WORK INSTRUCTION
In the forum post about the humor of the original Wasteland, which character shows up and can be killed for a BB gun? Please answer from the post.

EXERCISE PASSAGE
______

Postby Tanglebones » March 6th, 2012, 6:30 am

The original Wasteland had this really quirky sense of humour pitched half way between dark and silly (or oscillating between the two, maybe). As examples: I remember buying "hobo dogs" and "blood sausages" from a vendor, which is funny, but also hella grim; I remember having sex with a three-legged prostitute (I also remember, as a young lad really seriously pondering the implications of a three legged prostitute), but the joke was on me! I got an STD (again, grim, and funny). And again, early on, I remember like, completely draining myself of ammo fighting these cutesy mutated bunnies that just wouldn't die. Or I remember getting pissed at the stupid kids throwing rocks at Highpool and just opening fire on them and murdering them all (hella grim), but then "Red Ryder" shows up and you can kill him for his BB gun (silly). A lot of the art in the original was pretty quirky too: portly thugs wearing LAPD hats, blood covered doctors, police men in diving helmets, weird mutated things carrying dollies (I always felt a little bad about killing them... because they were kinda pathetic). And the original combat descriptions were just an awesome thing to behold.

______

SOURCE MATERIAL
With PET-MAD-S 1.6+D3(BJ) (machine-learned potential), we obtain for a nanosheet of ordered Sn0.5Ge0.5SSe in Pm, No. 6 (3-layer slab) a cleavage energy Ecl of 0.37 J m⁻².
With PBE+D3(BJ), we obtain for a nanosheet of indium(II) telluride in P-6m2, No. 187 (2-layer slab) a cleavage energy Ecl of 0.31 J m⁻².
Calculations on a nanosheet of PbCdTe2 in R3m, No. 160 (layer number N = 1) with PBE+D3(BJ) yield a cleavage energy Ecl of 0.34 J m⁻².
With MACE-MPA-0+D3(BJ) (machine-learned potential), we obtain for a nanosheet of α-titanium nitride bromide (layer number N = 1) a cleavage energy Ecl of 0.26 J m⁻².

ωB97M-V//r2SCAN+rVV10 gives Hf(NEtMe)4 adsorbed on Ge(100)-(2×1), with one H on each dimer atom (undissociated, 0.39 molecules/nm²) (remark: not checked against measurements) an adsorption energy (negative if bound) of -0.93 eV.

ωB97M-V//r2SCAN+rVV10 predicts that TiCl4 on F-passivated α-Al2O3(0001) with 5.1 terminal and 5.1 bridging F per nm² (undissociated, 0.73 molecules/nm²) (remark: not checked against measurements) has an adsorption energy (negative if bound) of -0.84 eV.

rev-vdW-DF2 predicts that SiI2 adsorbed on Si-terminated Mo5Si3(110) (remark: this method missed its lab check) has an adsorption energy E_ads (negative = bound) of -2.82 eV and a ΔE_form with HI, SiH4 and H2 gases as the energy reference of -2.91 eV.

r2SCAN+rVV10 gives EtSH adsorbed on amorphous Si3N4 with 4.3 NH2 and 4.3 NH per nm² (undissociated, 0.86 molecules/nm²) (remark: not checked against measurements; one small patch, and a learned potential made the glass; the surface is metastable, as it has a lower form) an adsorption energy (negative if bound) of -0.67 eV.

RPBE//rev-vdW-DF2 gives N2H4 on Cu(111) (remark: the same calculation in rev-vdW-DF2 missed its lab check) an adsorption energy E_ads (negative = bound) of -0.20 eV and a formation energy (reference species: NH3(g), H2(g)) of 1.81 eV.

RPA@PBEsol//r2SCAN+rVV10 predicts that SiH4 adsorbed at the fluorinated (-111) face of monoclinic HfO2, 18.3 F per square nanometre (undissociated, 0.76 molecules/nm²) (remark: not checked against measurements; the surface is metastable, as it has a lower form) has an adsorption energy (negative if bound) of -0.22 eV.

r2SCAN+rVV10 predicts that EtOH adsorbed on W(110), with half a layer of O in threefold hollows (2×1) (undissociated, 0.88 molecules/nm²) (remark: not checked against measurements) has an adsorption energy (negative if bound) of -1.03 eV.

vdW-DF2 gives acetone adsorbed on bare Rh(111) (undissociated, 1.01 molecules/nm²) (remark: the same calculation in r2SCAN+rVV10 missed its lab check) an adsorption energy (negative if bound) of -0.28 eV.

RPBE//rev-vdW-DF2 predicts that O2 on O/Ru(0001) at an O precoverage of 11.8 atoms/nm² (slab area 1.02 × 10⁻¹⁴ cm² per cell) (remark: the same calculation in rev-vdW-DF2 missed its lab check on clean surfaces) has an adsorption energy E_ads (negative = bound) of -0.19 eV.

RPBE//rev-vdW-DF2 predicts that N2H4 on Ir(111) (remark: the same calculation in rev-vdW-DF2 missed its lab check) has an adsorption energy E_ads (negative = bound) of -0.74 eV and a formation energy (reference species: NH3(g), H2(g)) of 1.27 eV.

RPBE-D3//r2SCAN+rVV10 gives O2 on the bare In2O3(111) surface, bixbyite structure (undissociated, 0.56 molecules/nm²) (remark: not checked against measurements) an adsorption energy (negative if bound) of -0.14 eV.

RPBE-D3//r2SCAN+rVV10 gives CH3 on amorphous SiO2 with 4.1 OH/nm² (undissociated, 0.69 molecules/nm²) (remark: the same calculation in r2SCAN+rVV10 missed its lab check; one small patch, and a learned potential made the glass; the surface is metastable, as it has a lower form) an adsorption energy (negative if bound) of -0.15 eV.

RPBE-D3//r2SCAN+rVV10 gives Ta(NMe2)5 adsorbed on hydroxylated bixbyite Y2O3(111), with 3.1 bridging OH per nm² (undissociated, 0.52 molecules/nm²) (remark: not checked against measurements) an adsorption energy (negative if bound) of -1.01 eV.

r2SCAN+rVV10 gives H2 on wurtzite-type ZnO(10-10) bearing 3.0 singly coordinated OH, 3.0 bridging OH and 3.0 molecular H2O per nm² (undissociated, 0.75 molecules/nm²) (remark: not checked against measurements) an adsorption energy (negative if bound) of -0.09 eV.

optB88-vdW//rev-vdW-DF2 predicts that MoH2Cp2 adsorbed on Mo(110) precovered with 1.1 (Cp) per nm² (1.75 nm² cell) (remark: the same calculation in rev-vdW-DF2 missed its lab check on clean surfaces; it may split as it lands) has an adsorption energy E_ads (negative = bound) of -4.13 eV.

RPBE-D3//r2SCAN+rVV10 predicts that AlMe2Cl adsorbed on Si(110), with one H on each top Si atom (coverage 0.80 per nm², intact) (remark: not checked against measurements; counts from the monomer, though the vapour can be largely dimers) has an adsorption energy (negative if bound) of -0.46 eV.

RPBE//rev-vdW-DF2 gives Cu(acac)2 adsorbed on Al-terminated θ-CuAl2(001) precovered with 2.7 C2H5 per nm² (1.83 nm² cell, acac: acetylacetonate) (remark: the same calculation in rev-vdW-DF2 missed its lab check on clean surfaces; the surface itself rearranges; a bond is so stretched that an adsorbate may be little more than its pieces; it may split as it lands) an adsorption energy E_ads (negative = bound) of -1.22 eV and a change in adsorption energy relative to the clean surface (positive = weaker binding) of 0.85 eV.

rev-vdW-DF2 predicts that SiCl2I2 on Si-terminated h-MoSi2(10-11) (remark: this method missed its lab check) has an adsorption energy E_ads (negative = bound) of -0.65 eV and a formation energy ΔEf with respect to gaseous HCl, SiH4, HI and H2 of -3.51 eV.

r2SCAN+rVV10 gives CO2 on TiN(111) with the next N layer replaced by a full layer of O (undissociated, 1.08 molecules/nm²) (remark: not checked against measurements; an idealized termination) an adsorption energy (negative if bound) of -0.21 eV.

RPBE-D3//r2SCAN+rVV10 predicts that MeOH adsorbed on bare rutile TiO2(110) (undissociated, 0.87 molecules/nm²) (remark: depends on the slab's thickness) has an adsorption energy (negative if bound) of -1.10 eV.

optB88-vdW//rev-vdW-DF2 predicts that AlH(N(CH3)2)2 adsorbed on Al-terminated γ-TiAl(110) (remark: the same calculation in rev-vdW-DF2 missed its lab check) has an adsorption energy E_ads (negative = bound) of -2.86 eV and a formation energy relative to Al(s), CH4(g), NH3(g) and H2(g) of 0.52 eV.

rev-vdW-DF2//r2SCAN+rVV10 predicts that C2H6 adsorbed on H-terminated 4H-SiC(0001), with one H on each top Si atom (undissociated, 1.02 molecules/nm²) (remark: not checked against measurements) has an adsorption energy (negative if bound) of -0.15 eV.

optB88-vdW//rev-vdW-DF2 predicts that SiH2I2 adsorbed at the Ni-terminated (100) face of δ-Ni2Si, with axes b < a < c (remark: the same calculation in rev-vdW-DF2 missed its lab check; an adsorbate has partly split; some starts fell apart, so it may be short-lived) has an adsorption energy E_ads (negative = bound) of -2.52 eV and a ΔE_form with HI, SiH4 and H2 gases as the energy reference of -3.88 eV.

r2SCAN+rVV10 predicts that SiHCl3 adsorbed on fluorinated β-Ga2O3(010), with 2.9 terminal F and 8.7 bridging F per nm² (coverage 0.73 per nm², intact) (remark: not checked against measurements; the surface is metastable, as it has a lower form; at best metastable, as a reacted form is lower in r2SCAN+rVV10) has an adsorption energy (negative if bound) of -0.90 eV.

rev-vdW-DF2 predicts that Al(CH3)3 adsorbed on Al/Ni-terminated NiAl(110) precovered with 0.6 iPr-amd per nm² (1.64 nm² cell, iPr-amd: N,N'-diisopropylacetamidinate) (remark: this method missed its lab check on clean surfaces) has an adsorption energy E_ads (negative = bound) of -0.97 eV.

RPBE//rev-vdW-DF2 gives SiClF3* on Si-terminated t-WSi2(112) (remark: the same calculation in rev-vdW-DF2 missed its lab check) an adsorption energy E_ads (negative = bound) of 0.12 eV and a formation energy ΔEf with respect to gaseous HF, SiH4, HCl and H2 of -4.04 eV.

rev-vdW-DF2 predicts that CH3N(CH3)CH2CHNCH3 adsorbed on Si-terminated CoSi2(111) (remark: this method missed its lab check) has an adsorption energy E_ads (negative = bound) of -2.07 eV and a ΔE_form with CH4, NH3 and H2 gases as the energy reference of 3.94 eV.

optB88-vdW//rev-vdW-DF2 predicts that SiF2(ads) on TiSi2(021) (C49 structure, Si termination, a < c < b) (remark: the same calculation in rev-vdW-DF2 missed its lab check) has an adsorption energy E_ads (negative = bound) of -1.86 eV and a ΔE_form with HF, SiH4 and H2 gases as the energy reference of -3.05 eV.

r2SCAN+rVV10 predicts that AlMe2(OiPr) adsorbed on bare cubic TaN(100), distorted (undissociated, 0.65 molecules/nm²) (remark: this method missed its lab check; the thin slab distorts; counts from the monomer, though the vapour can be largely dimers; the surface is metastable, as it has a lower form) has an adsorption energy (negative if bound) of -3.40 eV.

r2SCAN+rVV10 gives Cl adatom on a bare Cu2O(111) slab (adsorbate surface density 0.81 × 10¹⁸ m⁻²) (remark: not checked against measurements; a self-trapped state could be lower; the gap nearly closes, so it's sensitive to the cell and method; distant slab atoms move, so it may depend on the cell's size; the surface is metastable, as it has a lower form) an adsorption energy (negative if bound) of -3.51 eV and an adsorption energy using one-half the total energy of free Cl2 as the zero of -2.20 eV.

______

EXPECTED ANSWER
"Red Ryder"